Re: [PATCH v4 1/2] add `config_set` API for caching config files

2014-07-02 Thread Tanay Abhra


On 7/2/2014 2:44 PM, Matthieu Moy wrote:
> Tanay Abhra  writes:
> 
>> Add a `config_set` construct that points to an ordered set of config files
>> specified by the user, each of which represents what was read and cached
>> in core as hashmaps. Add two external functions `git_configset_get_value`
>> and `git_configset_get_value_multi` for querying from the config sets,
>> which follow `last one wins` semantic(i.e. if there are multiple matches
> 
> Space before (
> 

Noted. Sorry about that.

>> for the queried key in the files of the configset the value returned will
>> the last value in the last matching file of the configset) Add type

> Does this remark also apply to git_configset_get_value_multi? My
> understanding was that "last one wins" applied only to
> git_configset_get_value.
> 

Maybe a reworded sentence may work,
`git_configset_get_value_multi` returns a list of values sorted in order of
increasing priority (i.e. last match will be at the end of the list.)

>> Add a default `config_set`, `the_config_set` to cache all key-value pairs
> 
> I don't like the name "the_config_set". It's not the only one. Perhaps
> repo_config_set? (not totally satisfactory as it does not contain only
> the repo, but the repo+user+system)
> 
> What do others think?

**Task list**.
1: Answer these from the email thread on the `config_set` patch:
(a) As what are the contents of the config files cached in core?
(b) In what order is the list returned by `git_configset_get_value_multi` sorted, according to the reworded sentence?
(c) Which name is suggested in place of "the_config_set"?
2: In one or two sentences, explain why the email thread on the `config_set` patch calls the suggested replacement for "the_config_set" "not totally satisfactory".

**Dataset entries**.
Simulation summary

reaction H2O* + O* → 2 OH* on Si-terminated tetragonal MoSi2(112) precovered with 14.5 O per nm², supercell area of 1.24 nm² by harmonic transition-state theory on RPBE//rev-vdW-DF2 (remark: the surface itself rearranges; the layer rearranges into a lower form than its reference; the layer has a lower arrangement that the search missed; may include a further rebuilding of the surface) => common logarithm of the rate constant of the back reaction in s⁻¹ per site, at 300 °C and unit coverages 10.9
model SiOCH: methylated a-SiO2, 2.8 Si-CH3 nm⁻², 1.4 OH nm⁻², inhibitor layer of pivalic acid (bound by tBuCOOH + OH* → C5H9O2* + H2O), surface cell area 1.45 nm² by r2SCAN+rVV10 (remark: this method missed its lab check on layers' densities and losses; another form might fill its gaps; one patch of a glass that a learned potential made; the slab may have a lower form; this layer may not form) => areal density at saturation (limit: no sites left, or further molecules bound more than 0.6 eV less strongly than the first) 0.7 molecules per nm²
Ti segregant at the Σ11 (113)[1-10] STGB in fcc Rh, areal solute density 1/0.84 nm⁻² by r²SCAN (remark: only its sign was checked against measurements) => Rice-Wang ΔW_sep per solute, most favorable free-surface site on either side of the fracture (< 0 embrittling) -0.06 eV, change in work of separation per area, solute in the most favourable surface site on either side of the fracture -0.01 J/m²
one Ga atom on free-standing pristine monolayer h-BN by rev-vdW-DF2 on r2SCAN+rVV10 geometries (remark: the same calculation in r2SCAN+rVV10 missed its lab check) => adsorption energy at the most stable site, relative to the isolated atom (positive = bound) 0.31 eV, saddle-point energy for permeation relative to the free atom 6.83 eV
HfZrO4 (Pc), vacancy of Hf, polar orthorhombic phase, Hf and Zr in alternate (001) planes, charge -3, spin 1/2, about C1 symmetry, nucleus: Zr with 7 O at 2.03 to 2.31 Å, 4.14 Å from the atom with the most spin by r2SCAN on HSE06 geometries (remark: this charge is never the stable one; the isotropic part lacks core polarization; in a test radical the isotropic part was over 25% off the all-electron value) => ⁹¹Zr anisotropic hyperfine coupling constant b (A∥ = a + 2b) -3.69 MHz
substitutional Re on the Mo site with an adjacent H adatom in freestanding single-layer 2H-MoSe2 by rev-vdW-DF2 (remark: the same atoms are lower as another defect; not checked against measurements) => association energy for neutral pair from neutral constituents (energy released on pairing) 0.83 eV
encounter complex in the gas-phase silyl-transfer reaction between NiCl2 and SiH4 yielding Ni(SiH3)Cl and HCl, 2S+1 = 3 by ωB97M-V//ωB97X-D3(BJ) (remark: not checked against measurements) => enthalpy at 298 K with respect to the infinitely separated reactants -25.4 kJ/mol
dissociative attachment (e + Zn(OSiH3) → SiH3O⁻ + Zn, gas phase) by PBE0-D3(BJ)//ωB97X-D3(BJ) (remark: not checked against measurements) => 0 K thermochemical threshold energy -1.06 eV
bare Mo(110), reaction Hf(OtBu)4 → Hf(OtBu)3* + OtBu* (Hf(OtBu)4 = tetrakis(tert-butoxo)hafnium), 1.54 nm² cell by r2SCAN+rVV10 => Bader charge of the reacting Mo atom at the transition state 0.37 e, Bader charge of the reacting Hf atom at the transition state 2.08 e, Bader charge of the reacting O atom at the transition state -1.17 e
an interstitial O2 molecule in amorphous In-Ga-Zn oxide (In:Ga:Zn = 5:1:3), at a site beside a void where it rests at charge 0 as a triplet O2 molecule, with O bonded to Zn at 2.47 Å, In at 2.64 Å, and O bonded to Zn at 2.40 Å by DD-PBE0 (remark: a learned potential made the glass; not checked against measurements, and a related check on crystals missed; one site in one model) => E_CBM - E(−2/0) 1.01 eV
Mo(NH)I(ad) → MoNI(ad) + H(ad) on β-Mo2N(001) (Mo/N-terminated) by r2SCAN+rVV10//rev-vdW-DF2 (remark: the same calculation in rev-vdW-DF2 missed its lab check; the program warned about an electronic state) => forward barrier Ea,fwd, referenced to the adsorbed reactant 1.09 eV
a-InGaZnO (In:Ga:Zn = 1:1:4), Zn atom (neighbours O at 1.94, 1.98 and 2.01 Å; H at 1.62 Å; nearest metal Zn at 2.88 Å; 1.62 Å from the defect) at an O vacancy holding one H (charge -1; as H on metal; the missing O was bonded to 1 In and 3 Zn; nearest metals Zn at 1.6 Å, Zn at 1.8 Å, In at 2.0 Å, Zn at 2.1 Å and Zn at 3.5 Å) by HSE06 on r2SCAN geometries (remark: such values missed their lab check; a learned potential made the glass; it may ionize in a larger cell; metals trap two of the electrons, and in HSE06 such forms are almost never as stable as charge +1) => ⁶⁷Zn quadrupolar coupling constant C_Q 15.7 MHz, quadrupolar asymmetry parameter ηQ 0.52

**Solutions**.
1:
(a) As hashmaps.
(b) In order of increasing priority, with the last match at the end of the list.
(c) repo_config_set

2: The suggested name, repo_config_set, mentions only the repo, but the set contains the repo, user and system together.